(What is being asked) According to the passage on Clinton and defense issues, from which country did Clinton withdraw American troops in 1993?

Clinton was perceived as a “moderate” Democrat because he tried to balance the government’s budget; that is, he tried not to spend more money than the government was receiving in taxes. He was eventually able to balance the budget, but only because he cut defense spending. In addition to that, Clinton made several bad decisions about defense issues. In 1993 he withdrew American troops from Somalia, instead of continuing with the military mission there after some troops were captured and killed by natives. In 1994 he signed an agreement with North Korea that was supposed to keep North Korea from developing nuclear weapons, but the North Koreans continued to work on building nuclear weapons because they had fooled Clinton. By 1998 Clinton knew that al Qaeda had become a major threat when terrorists bombed two U.S. embassies in Africa, but Clinton failed to go to war against al Qaeda. Only after terrorists struck a Navy ship, the USS Cole, in 2000 did Clinton declare terrorism to be a major threat. By then, his term of office was almost over.

(Data provided)
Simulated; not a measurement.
{"formula": "Hf2Fe3Co", "space_group": "R-3m", "property": "electric field gradients and quadrupole couplings", "method": {"name": "r²SCAN", "program": "dft", "known_error": "In our tests on 74 crystals, none a known magnet or with a U, 83 quadrupole couplings lay typically 10% from the measured ones, but small ones can be far off, and in four salts with nearly degenerate d orbitals Fe's Mössbauer splittings were mostly 1.6 to 3 times too large."}, "notes": ["The gradients are for atoms at rest. Vzz is the tensor's principal value of largest size. A coupling is the size of eQVzz/h, for the isotope's tabulated quadrupole moment Q (Stone, IAEA, INDC(NDS)-0833, 2021).", "Spin–orbit coupling is left out, which can move the gradients at and beside Hf. In our tests it moved some heavy elements' by next to nothing, and Bi's in Bi₂Se₃ by over half.", "The gradients are those of the magnetic state, whose order, uneven filling of the orbitals or slight distortion can give a site a gradient or an asymmetry that the structure's symmetry forbids. Where it makes a site's atoms differ, the largest is given. An NQR line leaves out the hyperfine field of that order, which would split it.", "The remaining notes are on the crystal's structure and ground state.", "r²SCAN puts the magnetic metals Cr, Fe and Co too low in energy beside many of their compounds, so one that has been made can seem unstable, most of all where that element is among its competing phases.", "r²SCAN can give a metal moments that are too large, or that the real one lacks, and can choose the wrong order."], "caution": "Some of these results are doubtful; see the notes after them.", "values": {"sites": {"Hf": {"Vzz_1e21_V_per_m2": -2.45, "asymmetry": 0.0, "isotope": "177Hf", "quadrupole_coupling_size_MHz": 199, "highest_NQR_line_MHz": 42.7}, "Fe": {"Vzz_1e21_V_per_m2": -3.88, "asymmetry": 0.1}, "Co": {"Vzz_1e21_V_per_m2": -4.3, "asymmetry": 0.0, "Vzz_axis": "along c", "isotope": "59Co", "quadrupole_coupling_size_MHz": 43.7, "highest_NQR_line_MHz": 9.37}}}, "structure": {"cell": {"a": 4.967, "c": 12.081}, "sites": [["Hf", "6c", 0, 0, 0.3747], ["Fe", "9d", 0.5, 0, 0.5], ["Co", "3a", 0, 0, 0]], "relaxed_in": "r²SCAN", "starting_structure": "a calculated one from the Alexandria database"}, "ground_state": {"method": "r²SCAN", "program": "dft", "energy_above_hull_meV_per_atom": 23, "magnetic_order": "ferromagnetic"}, "notes_on_the_results": {"notes": ["By Löwdin's projections, Co's d orbitals hold 7.74 electrons, and dxy + dx²−y² − (dxz + dyz)/2 − dz² is −0.01, with z along the axis of Vzz. These counts move charge from anions to cations, so they compare only between sites with like neighbours, and to about 0.03 electron. A positive imbalance makes Vzz more positive, but uneven p orbitals, which aren't counted, often outweigh it.", "At Hf and Fe, a coarser mesh of k-points may change the gradient by up to a quarter, or by 0.04 × 10²¹ V/m² where it is small."]}, "run_times": {"this_property": ["r²SCAN single point with electric field gradients, 2 runs (6 atoms, spin-polarised): 40 s (13×13×13 k-mesh) and 2.5 min (17×17×17 k-mesh) on 16 vCPUs (AMD EPYC).", "r²SCAN single point (6 atoms, 1,024 k-points, spin-polarised): 74 s on 4 vCPUs (AMD EPYC).", "Together these used 56 vCPU-minutes."]}}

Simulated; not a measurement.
{"formula": "ScRhP", "space_group": "Pnma", "property": "plasma frequency and Fermi velocity", "method": {"name": "r²SCAN", "program": "The DFT code and BoltzTraP2 26.3.1", "known_error": "In our tests on 28 metals, its plasma frequencies missed the measured ones by 13% in the median and were mostly too high, most of all in the magnets Fe and FeSn, at 1.7 and 2.6 times the measured."}, "notes": ["BoltzTraP2 interpolated the bands from 200 irreducible k-points. The sums over the Fermi surface are at 300 K, without spin–orbit coupling. The plasma frequency is Drude's, unscreened. All electrons are taken to have one mean free path λ, which isn't calculated. Correlations that make electrons heavier are left out."], "structure": {"cell": {"a": 6.426, "b": 3.855, "c": 7.308}, "sites": [["Sc", "4c", 0.0272, 0.25, 0.1809], ["Rh", "4c", 0.1526, 0.25, 0.5609], ["P", "4c", 0.269, 0.25, 0.8785]], "relaxed_in": "r²SCAN", "starting_structure": "a calculated one, made by putting other elements into a structure from the Materials Project or the Crystallography Open Database and relaxing it with the learned potential PET-OMat"}, "values": {"plasma_frequency_eV": 2.88, "rms_fermi_velocity_1e5_m_per_s": 2.73, "resistivity_times_mean_free_path_1e-16_ohm_m2": 18.0, "lowest_plasma_frequency_eV": 2.03, "highest_plasma_frequency_eV": 3.3, "resistivity_times_mean_free_path_along_best_axis_1e-16_ohm_m2": 14.0, "resistivity_times_mean_free_path_along_worst_axis_1e-16_ohm_m2": 34.7}, "ground_state": {"method": "r²SCAN", "program": "dft", "energy_above_hull_meV_per_atom": 0, "magnetic_order": "none"}, "notes_on_the_results": {"notes": ["The plasma frequency is 3.30 eV along b, 3.16 along a and 2.03 along c, with a root mean square of 2.88. On their own k-mesh, these sums have 0.64 states per eV and atom at the Fermi level.", "The resistivity times λ is 14.0 × 10⁻¹⁶ Ω m² along b, 15.1 along a and 34.7 along c, with a harmonic mean of 18.0."]}, "run_times": {"this_property": ["r²SCAN single point with band energies, 3 runs (12 atoms, 240 k-points): from 8 s (bands at 84 k-points) to 13 s (bands at 320 k-points) on 16 vCPUs, summing to 32 s.", "BoltzTraP2, band interpolation and Boltzmann transport, 2 runs (12 atoms, 6 bands): 3 s (84 irreducible k-points) and 3 s (200 irreducible k-points) on 4 vCPUs (Intel Xeon).", "Together these used 8.9 vCPU-minutes."]}}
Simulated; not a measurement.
{"formula": "ScPtSn", "space_group": "P-62m", "property": "thermal expansion", "method": {"name": "harmonic phonons by finite displacements in r²SCAN", "program": "Our DFT code for the forces and phonopy 4.13 for the interpolation, with our own scripts for the force constants and sums", "known_error": "In our tests of r²SCAN, 11 of 136 crystals with a measured structure had an imaginary mode, and in 7 crystals whose lowest mode was at 20i to 73i cm⁻¹, VASP's lay within 9 cm⁻¹ of it."}, "notes": ["The electrons are smeared by 0.15 eV, which weakens any anomaly that comes from the Fermi surface.", "In a metal an imaginary mode can depend on the functional: in our test on a compound without moments, one of about 70i cm⁻¹ in r²SCAN was a real 75 in PBEsol.", "The k-points can move a metal's low modes far: in our tests a denser mesh raised one by half in one metal, and made a large imaginary one real in another.", "The values leave out spin–orbit coupling.", "The remaining notes are on the crystal's structure and ground state.", "A real form can lie above another if it is made at high pressure or temperature. DFT can also misrank two forms, as r²SCAN puts rutile above anatase, and hcp Co above bcc."], "caution": "Some of these results are doubtful; see the notes after them.", "values": {"mean_linear_expansion_at_300_K_1e-6_per_K": null}, "structure": {"cell": {"a": 7.383, "c": 3.723}, "sites": [["Sc", "3f", 0.3954, 0, 0], ["Pt", "1a", 0, 0, 0], ["Pt", "2d", "1/3", "2/3", 0.5], ["Sn", "3g", 0.7296, 0, 0.5]], "relaxed_in": "r²SCAN", "starting_structure": "a calculated one from the Materials Project"}, "ground_state": {"method": "r²SCAN", "program": "our DFT code", "energy_above_hull_meV_per_atom": 36, "magnetic_order": "none"}, "notes_on_the_results": {"notes": ["No expansion was calculated, since the quasi-harmonic approximation needs every phonon to be real.", "The imaginary modes weren't calculated again with more k-points, although too few can make one where the bands are steep.", "There are imaginary modes at 2 of the 4 wavevectors that were calculated. The lowest calculated mode is 47i cm⁻¹ at A. It has 92% of its kinetic energy on Pt, and moves the atoms mostly along c. Pt moves furthest. So the crystal, as calculated, would distort at 0 K, unless zero-point motion prevents it. Heat can make such a structure stable, which harmonic phonons can't show.", "The remaining notes are on the crystal's structure and ground state.", "The crystal lies 36 meV per atom above another structure of this formula, one from OQMD in space group F-43m."]}, "run_times": {"this_property": ["Our DFT code, r²SCAN single point (9 atoms, 432 k-points): 36 s on 4 vCPUs (Intel Xeon).", "Our DFT code, r²SCAN single point, 29 runs: from 18 s (9 atoms, 432 k-points) to 1.7 min (18 atoms, 216 k-points) on 16 vCPUs, summing to 30 min.", "phonopy, phonon spectrum and thermal properties from given force constants (9 atoms): 2 s on 4 vCPUs (AMD EPYC).", "phonopy, phonon density of states from given force constants (9 atoms): 2 s on 4 vCPUs (AMD EPYC).", "Together these used 8.1 vCPU-hours."]}}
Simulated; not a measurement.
{"formula": "ZnInCrS4", "space_group": "Imma", "property": "surface energy and band edges", "of": {"face": "(0 1 1)", "termination": "half a plane of In, with Zn at 0.76 Å beneath it as cut"}, "method": {"name": "r²SCAN on a slab, with HSE06 for the band edges that are marked so", "program": "dft"}, "notes": ["The cut leaves half of one plane on each side, and a face that ends in a whole plane can have very different values.", "The cut breaks 6.5 In–S (2.57 to 2.61 Å) and 4.3 Zn–S (2.39 Å) bonds per nm², for the two new faces together.", "The slab is bare and stoichiometric. A learned potential (PET-OMat) chose its cut and starting positions, from which r²SCAN relaxed it, with its middle held.", "The remaining notes are on the crystal's structure and ground state.", "r²SCAN can choose the wrong magnetic order, or give one to a crystal that really has none."], "caution": "Some of these results are doubtful; see the notes after them.", "structure": {"cell": {"a": 7.253, "b": 7.317, "c": 10.391}, "sites": [["Zn", "4e", 0, 0.25, 0.6232], ["In", "4a", 0, 0, 0], ["Cr", "4c", 0.25, 0.25, 0.25], ["S", "8h", 0, 0.0231, 0.2511], ["S", "8i", 0.2478, 0.25, 0.0164]], "relaxed_in": "r²SCAN", "starting_structure": "a calculated one from the Alexandria database", "slab": {"atoms": 84, "thickness_A": 17.9, "surface_cell": {"a": 7.25, "b": 12.71, "gamma": 90.0}}}, "values": {"surface_energy_J_per_m2": null, "ionisation_energy_eV": null, "electron_affinity_eV": null}, "ground_state": {"method": "r²SCAN", "program": "dft", "energy_above_hull_meV_per_atom": 28, "magnetic_order": "antiferromagnetic"}, "notes_on_the_results": {"notes": ["The slab, or the cell that it's set against, may not have kept the crystal's state of spins and orbitals, since the slab has under a quarter of that cell's gap. So its figures are unreliable, and none is given as a value.", "The remaining notes are on the crystal's structure and ground state.", "Without a U, the gap in r²SCAN of a compound with moments on an open d shell can be several times too narrow."], "on_the_method": {"known_error": "None applies, since it gives no value."}}, "run_times": {"this_property": ["The learned potential PET-OMat, first guess at the structure, which DFT may not use (28 atoms): 6 s on 4 vCPUs (AMD EPYC).", "The learned potential PET-OMat, screening and relaxations of candidate slabs, 4 runs: from 56 s (at most 96 atoms, 1 face) to 3.2 min (at most 200 atoms, 5 faces) on 16 vCPUs, summing to 7.8 min.", "r²SCAN relaxation in a fixed cell, 7 runs (spin-polarised, cell with vacuum): from 83 s (56 atoms, 6 k-points, 7 steps) to 11 min (168 atoms, 4 k-points, 5 steps) on 16 vCPUs (Intel Xeon), summing to 30 min.", "r²SCAN single point, 14 runs (spin-polarised): from 12 s (28 atoms, 30 k-points) to 7.7 min (84 atoms, 40 k-points, cell with vacuum) on 16 vCPUs (Intel Xeon), summing to 44 min.", "r²SCAN single point (28 atoms, 20 k-points, spin-polarised): 34 s on 4 vCPUs (Intel Xeon).", "r²SCAN single point with band energies, 2 runs (bands at 14 k-points, spin-polarised, cell with vacuum): 6.5 min (84 atoms, 4 k-points) and 25 min (168 atoms, 6 k-points) on 16 vCPUs (Intel Xeon).", "r²SCAN single point with band energies (28 atoms, 18 k-points, bands at 1 k-point, spin-polarised): 28 s on 4 vCPUs (Intel Xeon).", "HSE06 single point with band energies (28 atoms, 18 k-points, bands at 2 k-points, spin-polarised): 72 s on 16 vCPUs (Intel Xeon).", "HSE06 single point with band energies (28 atoms, 18 k-points, bands at 1 k-point, spin-polarised): 66 s on 16 vCPUs (AMD EPYC).", "HSE06 single point (112 atoms, 4 k-points, spin-polarised, cell with vacuum): 23 min on 32 vCPUs (Intel Xeon).", "HSE06 single point, 2 runs (56 atoms, spin-polarised, cell with vacuum): 7.2 min (4 k-points) and 17 min (6 k-points) on 16 vCPUs (Intel Xeon).", "Together these used 49 vCPU-hours.", "These runs were for 4 cuts of its faces together."]}}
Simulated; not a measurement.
{"material": "amorphous Ni₇₆P₂₄", "nominal_atomic_percent": {"Ni": 76.0, "P": 24.0}, "how_its_cells_were_made": "The learned potential PET-MAD-S 1.6 cooled 6 melts of about 100 atoms (starting temperature 1600 to 1800 K) at 17 to 20 K/ps, with its pressure corrected to DFT's, to 45% of their starting temperature, and then to 300 K in a few ps. VASP, in r²SCAN at one k-point, with collinear spin from a ferromagnetic start, then relaxed each glass's atoms and volume at 0 K. So fast a quench leaves more disorder than a real glass has, and the composition may really crystallise or unmix.", "cell": "Number 4 of 6. One cell's values scatter about the glass's.", "atoms_in_the_cell": {"Ni": 76, "P": 24}, "structure": {"method": "A learned potential's quench, relaxed in r²SCAN by VASP.", "cubic_cell_side_angstrom": 10.271, "positions_angstrom": {"Ni": [[7.16, 2.17, 7.58], [6.51, 9.29, 4.23], [9.63, 4.75, 0.59], [0.44, 3.07, 4.84], [0.68, 8.57, 1.73], [8.82, 9.15, 2.82], [7.8, 3.13, 9.98], [0.85, 8.98, 6.99], [2.2, 2.88, 8.76], [10.16, 2.81, 2.12], [3.88, 8.53, 4.09], [9.32, 6.88, 6.41], [4.95, 2.32, 6.23], [0.91, 7.88, 9.64], [0.04, 2.57, 9.97], [7.38, 5.57, 5.11], [1.18, 9.18, 4.21], [8.35, 6.01, 2.82], [7.36, 8.21, 9.95], [3.97, 0.43, 1.94], [9.11, 8.66, 8.3], [3.35, 4.39, 7.07], [4.18, 7.6, 6.29], [2.63, 9.43, 0.29], [3.81, 5.05, 2.88], [1.95, 1.58, 0.67], [3.31, 0.53, 4.46], [4.4, 8.19, 1.7], [10.2, 2.31, 7.49], [1.93, 4.99, 4.71], [10.04, 0.6, 1.34], [0.42, 5.16, 2.8], [0.88, 0.83, 5.66], [9.12, 9.23, 5.34], [7.59, 0.16, 0.94], [1.56, 1.2, 3.05], [5.62, 6.83, 3.9], [8.74, 1.49, 5.49], [3.16, 9.2, 8.09], [1.31, 5.29, 9.3], [5.59, 8.44, 8.18], [5.42, 6.31, 9.58], [3.63, 2.66, 2.19], [3.15, 6.62, 8.25], [7.33, 9.98, 7.18], [8.72, 3.84, 3.85], [5.35, 3.59, 8.6], [4.89, 4.3, 0.7], [10.08, 7.22, 4.03], [6.88, 7.84, 2.03], [7.28, 5.52, 0.65], [6.38, 4.59, 2.85], [4.35, 2.03, 10.22], [6.25, 2.31, 1.5], [0.63, 4.82, 6.95], [7.41, 4.93, 8.46], [9.18, 7.18, 0.95], [6.85, 7.81, 6.12], [3.2, 6.28, 0.58], [8.69, 0.87, 9.14], [3.04, 2.83, 4.72], [2.96, 1.12, 6.93], [5.56, 1.16, 3.68], [9.35, 6.27, 8.88], [5.59, 5.98, 7.2], [1.75, 7.18, 5.7], [2.02, 4.05, 0.93], [8.63, 3.93, 6.43], [6.83, 2.98, 4.83], [5.06, 0.75, 8.19], [4.87, 4.76, 5.17], [5.34, 9.81, 0.04], [4.97, 9.86, 6.09], [0.78, 0.16, 9.12], [2.19, 7.03, 2.91], [8.07, 1.57, 3.0]], "P": [[8.08, 3.63, 1.8], [2.53, 9.29, 2.53], [9.35, 9.22, 0.15], [2.96, 0.84, 9.14], [7.9, 7.61, 4.21], [9.55, 0.25, 7.2], [1.83, 2.93, 6.53], [4.98, 3.21, 3.69], [2.71, 9.35, 5.91], [0.99, 6.36, 1.06], [9.86, 0.58, 3.73], [9.88, 5.26, 5.0], [5.4, 6.21, 1.66], [6.38, 4.07, 6.68], [3.5, 4.6, 9.31], [1.79, 3.46, 3.02], [4.08, 8.04, 9.71], [6.5, 1.42, 9.65], [5.97, 9.84, 2.2], [0.92, 6.91, 7.72], [9.46, 4.06, 8.65], [3.55, 6.41, 4.62], [7.4, 7.11, 8.1], [6.6, 0.91, 5.58]]}}, "density": {"method": "The volume that VASP's r²SCAN gave after the learned potential's quench.", "known_error": "Against 31 measured amorphous metals it was 3% high on average, and its root-mean-square error in a change was 9%.", "g_per_cm3": 7.98}}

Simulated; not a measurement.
{"formula": "Li4SeO5", "space_group": "C2/c", "property": "large polarons", "method": {"name": "r²SCAN, by Fröhlich's model and Feynman's solution of it, from the band masses, the Born charges and the vibrations at Γ", "program": "dft", "known_error": "In our tests on six simple semiconductors and halides, the electrons' coupling lay within 20% of the value that follows from measurements in five (listed by Devreese, arXiv:cond-mat/0004497) and was half of it in CuCl (whose measured phonon we took from memory), and holes, edges of d or f bands and compounds of Pb, Bi or Po weren't tested."}, "notes": ["Spin–orbit coupling is left out. Where an edge is made of the levels of Se, other than s levels, it can change that carrier's mass severalfold, and the other values change with the mass.", "Masses are in electron masses, at the polar phonons' energy from each band edge, and α is the Fröhlich coupling. The model leaves out short-range forces, which can trap a carrier whatever its α.", "Here k is in the reciprocal vectors of the cell that is given.", "The remaining notes are on the crystal's structure and ground state.", "The gap in r²SCAN is typically 20 to 30% too narrow, by our tests."], "caution": "Some of these results are doubtful; see the notes after them.", "structure": {"cell": {"a": 8.692, "b": 5.725, "c": 7.797, "beta": 98.22}, "sites": [["Li", "8f", 0.1063, 0.1717, 0.4432], ["Li", "8f", 0.1984, 0.3354, 0.1464], ["Se", "4e", 0, 0.6714, 0.25], ["O", "4e", 0, 0.3711, 0.25], ["O", "8f", 0.0889, 0.1785, 0.9265], ["O", "8f", 0.178, 0.3288, 0.6596]], "relaxed_in": "r²SCAN", "starting_structure": "a calculated one from the Materials Project"}, "values": {"electron_frohlich_coupling": 2.53, "electron_polaron_binding_meV": 213, "electron_polaron_mass_m_e": 1.3, "hole_frohlich_coupling": 4.7, "hole_polaron_binding_meV": 411, "hole_polaron_mass_m_e": null, "mean_longitudinal_polar_phonon_meV": 81}, "ground_state": {"method": "r²SCAN", "program": "dft", "energy_above_hull_meV_per_atom": 0, "magnetic_order": "none"}, "notes_on_the_results": {"notes": ["ε∞ is 2.85 and ε₀ is 8.15, and 1/ε∞ − 1/ε₀, as a mean over directions, is 0.221. The longitudinal polar modes that screen most lie between 55 and 102 meV.", "Electrons, at Γ: the conductivity mass is 0.77, and α uses ⟨√m⟩² = 0.77. Summed over the polar modes, α is 2.53, and with a mean phonon of 81 meV the length √(ħ/2mω) is 7.8 Å. The polaron is bound by 213 meV, and its mass is 1.3.", "Holes, at a point near k = (0.39, 0, 0.11): the conductivity mass is 2.4, and α uses ⟨√m⟩² = 2.8. Summed over the polar modes, α is 4.70, and with a mean phonon of 82 meV the length √(ħ/2mω) is 4.1 Å. The polaron is bound by 411 meV, and its mass is 17. With the band's anisotropy, the coupling is taken to add to the polaron's mass as α = 6.08 would in a round band. By direction and band, the masses run from about 1.1 to 5.6 or more, so one mass stands for them only roughly. The polaron's mass counts as no value, since at so strong a coupling it rises steeply with any error in α, and the carrier may trap itself.", "The remaining notes are on the crystal's structure and ground state.", "Learned potentials relaxed some other structures of this formula and put them higher, and DFT didn't calculate them, so one may still be lower."]}, "run_times": {"this_property": ["r²SCAN DFPT Γ-point phonons, permittivity and Born charges with their ground state (20 atoms, 48 k-points, further k-points of its own for the field's response): 25 s on 16 vCPUs (AMD EPYC).", "r²SCAN single point with band energies, 2 runs (20 atoms, 48 k-points): 8 s (bands at 105 k-points) and 11 s (bands at 197 k-points) on 16 vCPUs (AMD EPYC).", "r²SCAN single point with band energies (20 atoms, 48 k-points, bands at 1 k-point): 8 s on 4 vCPUs (AMD EPYC).", "Together these used 12 vCPU-minutes."]}}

(Response) Somalia